18. “Fall Has Come” 2:36
What fall? The fall of the Roman Empire? The Ottoman Empire? The season? No idea, but it’s fodder for a fantastical track. Melody at 0:32 or so, with orchestration at 0:45 or so. Percussion at 1:02. Slight breakdown at 1:48 or so. Some orchestration sends this track off, starting at 2:10 or so.

19. “Driven (Remix)”    4:51
Wait, my media player lists this as by Geeky Stoner! No matter, I’ll review it the same. It’s a nice track, with a solid beat which really kicks in with extra percussion at 0:32. Slight breakdown at 1:04. Speaking of geeky stoners, I know quite a few of them. Myself included, heh. Slight change-up at 1:20. Make that a chippy change-up. Another breakdown at 2:25 or so. Some melody returns at 2:45 or so. It explodes with more distorted effects around the 3:15 mark. And quiets down at 3:45. Beeping at 3:54, and percussion at 4:00. This just marks what become the eventual fade at 4:40, which isolates the beeps for the finale.

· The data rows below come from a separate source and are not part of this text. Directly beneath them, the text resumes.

Relaxed point defects in Bi2Mg4O9 (P-3c1)

Each is one defect in a periodic cell, named by the atoms that it adds and removes. Nearby atoms may have rearranged, and its site needn't be the most stable one. Unless it was free, the lattice is the bulk crystal's, which may come from another functional.

One O vacancy (Bi16Mg32O71), loosely relaxed in r2SCAN:
119
Lattice="10.5745 0 0 5.2872 9.1578 0 0 0 14.2295" pbc="T T T"
Mg 5.243 3.048 0.238
Mg 7.941 7.629 0.212
Mg 13.241 7.597 0.189
Mg 10.644 3.151 0.331
O 8.697 0.148 1.128
O 1.018 1.547 1.118
O 8.774 2.837 1.125
O 3.389 0.128 1.205
O 3.43 2.864 1.171
O 6.031 4.699 1.184
O 11.352 4.757 1.207
O 3.721 6.144 1.201
O 9.009 6.122 1.161
O 6.12 7.439 1.191
O 11.414 7.456 1.184
O 6.303 1.599 1.255
Bi 2.671 4.585 2.027
Bi 7.93 4.561 1.98
Bi 5.284 9.138 2.016
Bi 10.559 9.136 2.024
Mg 2.645 1.525 2.651
Mg 7.93 1.514 2.696
Mg 5.302 6.1 2.661
Mg 10.585 6.102 2.665
O 1.579 0.005 3.547
O 9.788 1.365 3.542
O 1.861 3.214 3.549
O 7.152 3.211 3.543
O 9.51 4.563 3.527
O 7.16 5.94 3.539
O 4.495 1.355 3.569
O 4.233 4.577 3.569
O 12.44 5.941 3.57
O 4.498 7.787 3.555
O 9.791 7.777 3.57
O 12.15 9.149 3.559
Mg 10.58 3.053 4.45
Mg 5.292 3.049 4.454
Mg 7.933 7.634 4.454
Mg 13.22 7.63 4.462
Bi 0.006 0.003 5.113
Bi 5.287 0.003 5.13
Bi 2.647 4.581 5.13
Bi 7.934 4.588 5.103
O 6.125 1.723 5.913
O 11.41 1.722 5.905
O 3.714 3.006 5.924
O 9 3.014 5.907
O 11.314 4.449 5.914
O 6.044 4.452 5.922
O 8.76 6.29 5.926
O 14.055 6.292 5.935
O 6.36 7.582 5.91
O 11.647 7.588 5.924
O 8.678 9.024 5.929
O 13.965 9.026 5.907
Mg 2.637 1.529 6.887
Mg 7.942 1.537 6.873
Mg 5.295 6.123 6.902
Mg 10.577 6.114 6.879
Mg 5.29 3.06 7.346
Mg 10.574 3.051 7.35
Mg 7.917 7.654 7.364
Mg 13.236 7.652 7.362
O 1.865 0.15 8.299
O 7.152 0.159 8.259
O 4.216 1.585 8.292
O 9.504 1.578 8.269
O 1.832 2.913 8.273
O 7.101 2.887 8.295
O 4.569 4.725 8.302
O 9.825 4.719 8.308
O 6.871 6.173 8.325
O 12.161 6.167 8.282
O 4.476 7.472 8.311
O 9.742 7.455 8.294
Bi 5.277 0.013 9.108
Bi 2.67 4.607 9.1
Bi 7.926 4.589 9.12
Bi 10.555 0.035 9.196
Mg 7.916 1.522 9.742
Mg 2.626 1.53 9.759
Mg 10.576 6.139 9.757
Mg 5.303 6.157 9.812
O 8.943 0.04 10.631
O 11.366 1.445 10.614
O 11.664 4.648 10.637
O 6.063 1.368 10.661
O 3.419 3.214 10.672
O 8.725 3.191 10.684
O 6.357 4.574 10.683
O 3.447 5.932 10.669
O 8.72 5.938 10.685
O 11.384 7.801 10.656
O 8.996 9.149 10.659
O 6.014 7.858 10.756
Mg 10.645 3.142 11.366
Mg 13.279 7.647 11.547
Mg 5.277 3.033 11.563
Mg 7.872 7.659 11.586
Bi 2.641 4.568 12.219
Bi 7.932 4.555 12.225
Bi 10.573 9.126 12.206
Bi 10.524 0.093 12.415
O 4.473 1.679 13.049
O 6.869 2.974 13.046
O 12.088 2.967 13.009
O 9.832 4.287 13.025
O 4.527 4.402 13.049
O 12.357 6.255 13.033
O 9.546 7.537 13.029
O 14.77 7.489 13.021
O 12.473 9.035 13.049
O 7.12 6.244 13.063
O 7.252 8.965 13.051
Mg 2.641 1.475 13.953
Mg 5.279 6.102 13.967
Mg 10.578 6.083 13.984
Mg 7.729 1.503 14.113

One O vacancy (Bi16Mg32O71, charge -1, atomic moments summing to 0.9 μB), relaxed in r2SCAN:
119
Lattice="10.5745 0 0 5.2872 9.1578 0 0 0 14.2295" pbc="T T T"
Mg 5.308 3.065 0.213
Mg 10.59 3.076 0.239
Mg 7.908 7.625 0.249
Mg 13.217 7.658 0.226
O 8.649 0.16 1.14
O 1.148 1.694 1.148
O 3.51 2.961 1.119
O 3.708 6.173 1.148
O 3.355 0.156 1.224
O 6.331 1.576 1.178
O 8.751 2.892 1.16
O 6.034 4.686 1.192
O 11.319 4.753 1.177
O 9.008 6.157 1.188
O 6.154 7.363 1.171
O 11.395 7.456 1.187
Bi 5.276 0.005 1.998
Bi 10.556 0.028 1.959
Bi 7.926 4.588 2
Bi 13.215 4.64 1.988
Mg 2.729 1.704 2.478
Mg 7.942 1.528 2.648
Mg 5.293 6.137 2.649
Mg 10.558 6.104 2.664
O 4.455 1.363 3.545
O 1.867 3.211 3.53
O 4.212 4.582 3.546
O 15.028 7.73 3.548
O 9.738 1.421 3.572
O 7.122 3.203 3.551
O 9.5 4.57 3.568
O 7.153 5.938 3.579
O 12.411 5.948 3.562
O 9.74 7.787 3.568
O 12.121 9.153 3.555
Mg 5.27 3.047 4.447
Mg 10.581 3.015 4.462
Mg 13.224 7.621 4.465
Mg 8.014 7.445 4.634
Bi 7.927 4.512 5.127
Bi 2.638 4.561 5.112
Bi 10.565 9.147 5.115
Bi 15.823 9.124 5.164
O 6.104 1.695 5.926
O 11.448 1.789 5.937
O 3.719 2.995 5.925
O 6.029 4.397 5.934
O 11.32 4.462 5.918
O 11.612 7.57 5.933
O 8.643 8.993 5.887
O 8.992 2.978 5.968
O 8.796 6.188 5.995
O 14.036 6.259 5.953
O 6.431 7.461 5.958
O 13.914 8.989 5.972
Mg 2.623 1.523 6.863
Mg 7.923 1.494 6.889
Mg 5.303 6.076 6.871
Mg 10.593 6.082 6.9
Mg 5.282 3.034 7.349
Mg 10.599 3.037 7.335
Mg 13.216 7.623 7.349
Mg 7.91 7.595 7.385
O 1.902 0.128 8.308
O 7.178 0.12 8.323
O 4.213 1.549 8.282
O 9.512 1.56 8.305
O 7.1 2.842 8.306
O 1.826 2.869 8.318
O 4.552 4.703 8.307
O 9.86 4.689 8.328
O 6.867 6.121 8.33
O 12.153 6.159 8.314
O 4.468 7.432 8.303
O 9.735 7.433 8.307
Bi 2.652 4.581 9.113
Bi 7.949 4.551 9.113
Bi 5.288 9.149 9.116
Bi 10.567 9.145 9.115
Mg 2.644 1.53 9.771
Mg 7.929 1.512 9.782
Mg 5.303 6.09 9.781
Mg 10.579 6.095 9.787
O 0.792 1.361 10.669
O 6.066 1.362 10.667
O 3.442 3.218 10.667
O 8.73 3.197 10.675
O 6.37 4.561 10.668
O 11.658 4.589 10.672
O 8.729 5.932 10.674
O 3.442 5.954 10.665
O 6.078 7.79 10.672
O 11.352 7.789 10.677
O 8.992 9.154 10.672
O 14.287 9.154 10.672
Mg 5.291 3.054 11.554
Mg 10.593 3.06 11.561
Mg 7.932 7.619 11.57
Mg 13.216 7.637 11.561
Bi 5.282 0.006 12.229
Bi 10.576 0.005 12.228
Bi 2.664 4.6 12.229
Bi 7.938 4.569 12.225
O 4.45 1.718 13.036
O 9.755 1.721 13.035
O 6.868 2.991 13.028
O 12.155 3.031 13.011
O 9.839 4.45 13.034
O 4.574 4.461 13.013
O 7.114 6.281 13.021
O 12.388 6.309 13.036
O 14.798 7.587 13.032
O 7.188 9.022 13.033
O 12.468 9.031 13.023
O 9.501 7.601 13.061
Mg 7.935 1.528 13.995
Mg 2.624 1.555 13.952
Mg 5.314 6.113 14.005
Mg 10.572 6.117 13.994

20. “Think ‘Bout It”    1:59
CHIPTUNA!! Perfect for a bonus track, and the main melody is epic. You don’t even have to think ’bout it to know this. Okay, that was bad. Slight breakdown at 0:58 or so. Chippiness returns at 1:15 or so. This is the funnest song I’ve heard in a while, but the Pixel Perfect LP may change that. The final begins at 1:48 in much the same way as the previous track.

Well, it may have taken me a while to get around to this, but I think it was well worth the wait. I promise that after this, my reviews will be more timely and current. Anyways, this was a very well done album, with that surprise guest track by Geeky Stoner. The tracks are beautiful, and will surely find their way onto my MP3 player as they should to yours as well. Great work by DjjD, and Geeky Stoner as well for his track. The next course is a double helping of halc. Yep, it’s another double review, this time of halc’s Pixel Perfect LP, fitting since his EP was in the other double review, and his directorial debut with The Sound of Speed, OverClocked ReMix’s Sonic the Hedgehog album. Until then, game on!!